Thursday, October 27
Click on the photos to enlarge.
A view from our window of where we are continuing our stay in Queenstown and our hotel situated in Reese Street is named ater its Scottish founder who established sheep farming in 1860. Not long afterwards he was paid 10,000 pounds compensation for part acquisition of his land for gold exploration. Gold was discovered in the Shotover river in 1862, bringing thousands of men and some colorful women to converge on the settlement. The Shotover river is the second highest gold bearing river in history, second only to Klondike in Northern Canada. The River yielded 57.6 Kgs of gold per day in its early days.
Today we went on a long day trip to Milford Sound. Click here to view the area. The fiord at Milford was formed by a giant glacier over 1,000 metres in height that carved out its current day shape meeting up with the Tasman ocean. Its mode is one of teeming rain and high winds. Rainfall is 30 feet a year and winds can reach 160kmh but we were fortunate to experience a beautiful day and only temporary brisk winds of 40 knot's. The second picture is view from the boat.
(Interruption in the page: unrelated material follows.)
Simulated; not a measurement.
{"formula": "C10H13NO2S", "space_group": "P-1", "property": "Bader charges", "method": {"name": "r²SCAN+rVV10, with Bader's analysis of the density", "program": "our DFT code", "known_error": "In our tests on over 100 crystals, our DFT code's and VASP's mean charges of an element differed by 0.01 e in the median, and by about 0.3 e at most, in perchlorates, where our DFT code's match a calculation with all the electrons."}, "notes": ["Sites are numbered by element in the order of the structure's list, and are given only where an element's atoms differ by 0.05 e or more.", "A Bader charge is not an oxidation state: in a salt it's usually smaller, and in an alloy it also counts how the atoms share the space.", "Our own script averages the atoms' charges, and gives any maximum of the density on a bond between two like atoms of a non-metal or metalloid to those atoms.", "The remaining notes are on the crystal's structure and ground state.", "In a crystal of molecules, the gap in r²SCAN+rVV10 was typically 35 to 45% narrower than by G₀W₀ in our tests."], "values": {"mean_charges_e": {"C": -0.01, "H": 0.09, "O": -1.39, "N": -1.41, "S": 3.17}, "charges_of_unlike_sites_e": {"C1": -0.01, "C2": -0.22, "C3": -0.04, "C4": 0.0, "C5": -0.01, "C6": -0.03, "C7": -0.02, "C8": -0.07, "C9": 0.33, "C10": -0.07, "H1": 0.02, "H2": 0.07, "H3": 0.49, "H4": 0.08, "H5": 0.07, "H6": 0.03, "H7": 0.05, "H8": 0.05, "H9": 0.05, "H10": 0.09, "H11": 0.06, "H12": 0.07, "H13": 0.04}, "mean_basin_volumes_Å3": {"C": 11.0, "H": 6.4, "O": 18.3, "N": 13.5, "S": 5.6}}, "structure": {"cell": {"a": 7.239, "b": 8.222, "c": 9.335, "alpha": 87.37, "beta": 74.75, "gamma": 69.55}, "sites": [["C", "2i", 0.0801, 0.2259, 0.4397], ["C", "2i", 0.0908, 0.0817, 0.6679], ["C", "2i", 0.1086, 0.8096, 0.2655], ["C", "2i", 0.1188, 0.6626, 0.4962], ["C", "2i", 0.1858, 0.0986, 0.5208], ["C", "2i", 0.2117, 0.683, 0.3481], ["C", "2i", 0.2302, 0.5244, 0.5843], ["C", "2i", 0.2818, 0.4392, 0.9848], ["C", "2i", 0.3837, 0.157, 0.8457], ["C", "2i", 0.3681, 0.2671, 0.9744], ["H", "2i", 0.1221, 0.4835, 0.6697], ["H", "2i", 0.1548, 0.2409, 0.3254], ["H", "2i", 0.1318, 0.0997, 0.9806], ["H", "2i", 0.1813, 0.8228, 0.1501], ["H", "2i", 0.2163, 0.5122, 0.8995], ["H", "2i", 0.3297, 0.2391, 0.7586], ["H", "2i", 0.3156, 0.5749, 0.6402], ["H", "2i", 0.2749, 0.5133, 0.0802], ["H", "2i", 0.3381, 0.4114, 0.5133], ["H", "2i", 0.3411, 0.0144, 0.4714], ["H", "2i", 0.366, 0.5966, 0.2964], ["H", "2i", 0.4322, 0.1984, 0.0621], ["H", "2i", 0.5425, 0.0734, 0.7978], ["O", "2i", 0.0993, 0.84, 0.8608], ["O", "2i", 0.4254, 0.8319, 0.6822], ["N", "2i", 0.264, 0.0431, 0.8993], ["S", "2i", 0.228, 0.9309, 0.7765]], "relaxed_in": "r²SCAN+rVV10", "starting_structure": "a measured one from the Crystallography Open Database"}, "ground_state": {"method": "r²SCAN+rVV10", "program": "our DFT code", "energy_above_hull_meV_per_atom": 207, "magnetic_order": "none"}, "notes_on_the_results": {"notes": ["The remaining notes are on the crystal's structure and ground state.", "Its volume ends 6% smaller than in the measured structure from which it began. The calculation leaves out thermal and zero-point expansion."]}, "run_times": {"this_property": ["Our DFT code, r²SCAN+rVV10 single point with Bader charges (54 atoms, 80 k-points): 32 s on 16 vCPUs (AMD EPYC)."]}}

Our journey to MIlford took in lush farming land, mainly sheep (there are 40 million NZ) and deer, ostrich and fishing. Like most areas NZ suffers from imported species and havoc is inflicted by Stoats (from the weasel family) and Possums.The Stoats devour the flightless birds and the possums rare vegetation.
Driving through the foirdland we encountered towering mountains and green remote valleys, a true wildnerness area.
Upon arrival at Milford we boarded our ship and on our cruise encountered penguins and seals sunning themselves on the rocky outcrops below the towering cliff faces of the snow clad mountains. The views along the way were stunning and those within the fiord breathtaking.